1001th played so far
Genre: Interactive Fiction
Platform: Various
Year of Release: 1984
Developer: Infocom
Publisher: Infocom
So this is weird. If there had not been a second edition of the book, I would be done now – instead I’m going into overtime. I’m playing the final double digit game – it was the last game remaining for it and is one of those weirdly eccentric entries that deserves it. And sticking with our milestone + 1 rule, Infocom feels a bit like its own indie of the day – independent with its own niche – even if it was really a big publisher of its day. And since it’s part-designed by Douglas Adams, this is also another version of the story that we’ve seen told before in radio, book, TV and movie form.
I’ve been looking forward to this one.
Interactive Fiction
Partially due to my own edits, the interactive fiction bag has been a bit of a mix of games. What you get, to a greater or lesser extent, is the focus on and experimentation with storytelling, at times combined with puzzle solving. That’s abundantly clear in the exploration of A Mind Forever Voyaging and the oddities of Thirty Flights of Loving, but I feel that it’s also a genre that has exploded in the decade after the book’s publishing. While they’ve been referred to with the deriding term ‘walking simulator’, there have been a lot of games that took gameplay elements and moved them to focusing on their story, with a differing amount of other interactions. In fact, as I write this I finished What Remains of Edith Finch a day ago and its structure of voice overs while you play simple mini games is an evolution of what started with Infocom’s experiments with narrative.

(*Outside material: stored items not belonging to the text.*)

* Fe3VZr2 (R-3m), at a pressure of 8 GPa: DFT-r2SCAN (remark: doubtful) volume 14.5 Å³ per atom
* ordered In0.5Ga0.5S0.5Se0.5 (R3m): PBEsol on HSE06 bands + spin-orbit coupling hole mobility at 300 K (in the basal plane) 28.02 cm²/(V s), hole mobility at 300 K (along c) 181.7 cm²/(V s), hole mobility at 300 K (in the strained plane, on average) 28.02 cm²/(V s), hole mobility at 300 K (normal to the strained plane) 181.7 cm²/(V s)
* AlInSrGe2 (P3m1): DFT-r2SCAN formation energy -0.42 eV per atom
* Cu2HgIn2Se5 (Cm): PET-OMAD-S (machine-learned potential) formation energy -0.36 eV per atom
* AuCs2Cl (Cmcm): DFT-r2SCAN volume 42.1 Å³ per atom
* Ni3PtSi2 (P4mm): DFT-r2SCAN density of states within about 0.2 eV of the Fermi level 0.190 states/eV per atom, Drude plasma energy (mean over directions) 3.514 eV, Drude plasma energy (in the basal plane) 3.718 eV, Drude plasma energy (along c) 3.066 eV, resistivity times mean free path, ρλ (mean over directions) 25.50 10⁻¹⁶ Ω m², resistivity times mean free path, ρλ (in the basal plane) 22.59 10⁻¹⁶ Ω m²
* TaWV2S8 (Pmm2): DFT-r2SCAN net magnetic moment 0.21 μB per atom
* ordered KCaP0.5As0.5 (P4mm): MACE-MPA-0+D3(BJ) (machine-learned potential) shear modulus (Hill average) 11.98 GPa, Young's modulus (Hill average) 31.58 GPa, elastic constant C11 50.59 GPa, elastic constant C12 12.44 GPa, elastic constant C13 22.11 GPa, elastic constant C33 46.68 GPa
* RbSiH2 (C2): DFT-PBEsol mean electron effective mass 0.49 electron masses
* Bi2BaO4 (C2/m), biaxially strained by +1.2% in the (100) plane: PET-OMAD-S+D3(BJ) (machine-learned potential) (remark: without LO-TO splitting) highest zone-center phonon frequency 634 cm⁻¹
* ZnCsI3 (Cmc2_1), at a pressure of 6 GPa: DFT (LDA) volume 31.7 Å³ per atom
* NiCo4 (I4/m): DFT-PBEsol bulk modulus 240 GPa
* Na2K3Br5 (C2/m): GW (G0W0 from r²SCAN) calculated smallest direct gap 6.933 eV
* ordered Ge0.5Si0.5S2 (I-4): DFT-r2SCAN (remark: without LO-TO splitting) highest zone-center phonon frequency 527 cm⁻¹
* Bi4AsPSe3S (Cm): DFT-r2SCAN density 7.238 g/cm³, mean distance to the nearest neighbour 2.606 Å, lattice constant a 11.08 Å, lattice constant b 4.112 Å, lattice constant c 13.21 Å, β of the conventional cell 112.6 °
* RbTlBa2Br6 (R3): AM05 calculated smallest direct gap 4.373 eV
* TlYGeBr6 (P312): DFT-r2SCAN lowest optical phonon at the zone centre (negative if imaginary) 18.02 cm⁻¹, mean electronic relative permittivity 3.939, long-wavelength refractive index (mean over directions) 1.985, birefringence (extraordinary less ordinary index) -0.105
* AlB4N5 (I-4m2), -2.25% biaxial strain in the (001) plane: M06-2X calculated band gap 7.40 eV
* Li2AgPSe2S2 (Fmm2): r²SCAN+D4 static dielectric constant 8.1
* GaNbSc2C (P4/mmm): WC density of states within about 0.2 eV of the Fermi level 0.613 states/eV per atom
* Pb3Sc4Ge (Cm): DFT (LDA) volume 22.0 Å³ per atom
* ZnScY2 (P4mm): DFT-r2SCAN resistivity at 300 K 97.2 μΩ cm
* ZrBa6Se5O3 (Fmm2): DFT-r2SCAN (remark: without LO-TO splitting) highest zone-center phonon frequency 613 cm⁻¹
* CuAgBr6 (R-3): SevenNet-l3i5 (machine-learned potential) (remark: doubtful: it relaxed to a cell whose proportions differ from the given one's by over 8%) elastic constant C11 15.73 GPa, elastic constant C12 12.64 GPa, elastic constant C13 12.89 GPa, elastic constant C33 22.92 GPa, elastic constant C44 -12.95 GPa
* Pt3CoSi8 (Cmmm): optB86b-vdW volume 15.3 Å³ per atom
* BaRuIrAs2 (I-4m2): DFT-HSE06 volume 21.3 Å³ per atom
* ordered InP0.4Sb0.6 (R3m): DFT-r2SCAN formation energy -0.24 eV per atom
* SnTiHfO6 (P312): DFT-r2SCAN hole mass (harmonic mean over directions) 1.250 m_e, highest zone-centre vibration of the computed cell 729.0 cm⁻¹, energy of mixing from Ti2SnO6 and Hf2SnO6 in the P-31m structure 12.14 meV/atom
* Ba2CaSeO6 (Fm-3m), on the lattice of Ba2SrSeO6: mTASK calculated smallest direct gap 3.633 eV
* Li3TlKI5 (Cm): DFT-HSE06 density 4.240 g/cm³, mean distance to the nearest neighbour 2.941 Å, lattice constant a 15.62 Å, lattice constant b 4.573 Å, lattice constant c 11.11 Å, β of the conventional cell 117.4 °
* Zr2RuIn (P4/mmm): DFT-r2SCAN volume 19.9 Å³ per atom
* Pb3Au6Nb2Ta (Cmmm), at the lattice parameters of TaNb2Au6Ga3: DFT-r2SCAN (remark: without LO-TO splitting) highest zone-center phonon frequency 237 cm⁻¹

While I wouldn’t have said this a decade ago, it feels like this is the purest expression of video games as art – a system that tells a story and creates an emotional response in part through the way you interact with it, as an active participant rather than a passive observer. It shows the power of the medium, and it’s been the smaller indie developers that really pushed it. It’s a small fraction of the list, but it also contains the games that had the biggest impact on my thoughts of what a game is.
Our Thoughts
It feels almost inevitable than any interpretation of Hitchhiker’s Guide to the Galaxy feels a bit like fan fiction, even if (as is the case here) Douglas Adams had a hand in it. For the video game, that means that the initial scenes are incredibly familiar – wake up, lie in front of a bulldozer, get teleported to a Vogon spaceship – are all there. Playing as Arthur Dent, though, means that your perspective on these is quite different. You know what instructions to follow, but Ford going off means you have to trust that what happens makes sense. While the initial beats of the story stay the same, they diverge at one point as you can dive into the memories of several of the known characters, seeing major scenes from their perspective and with their take on it. Aside from a nice way to get in the moments you almost expect to see, it feels like a really good way to enhance the storytelling in a way that you don’t get in a more passive work, especially not outside the books. It only covers a small amount of the story from other works, but it’s satisfying in what it does have.
It’s more difficult to say the same from the other side, when it comes to the puzzles the game has. There are a lot of options and blind alleys that leave you in trouble long after you made the initial decision. I soon switched to playing with a guide to avoid the pitfalls (and there are many, even with a guide I messed up the timing of a few events) and my enjoyment increased immensely as I could actually see the story beats, while using some save games to follow other paths. It’s neat once you do that, but it does feel like a flaw in the core game, albeit a flaw I expect from the era.
Final Thoughts
I don’t think Hitchhiker’s Guide to the Galaxy, the video game, would work as well as just telling a story. The parts where you have to go around, take certain actions and react to the world work to tell of what you’re doing, and the many failure situations work to explore why you need to do them. On the other hand, it feels like the gameplay and puzzles are a bit too difficult to keep track of, and almost delight in their cruelty when you miss doing something. A guide and save games help, but if I didn’t have both to help me, it feels like it would have really tested my patience.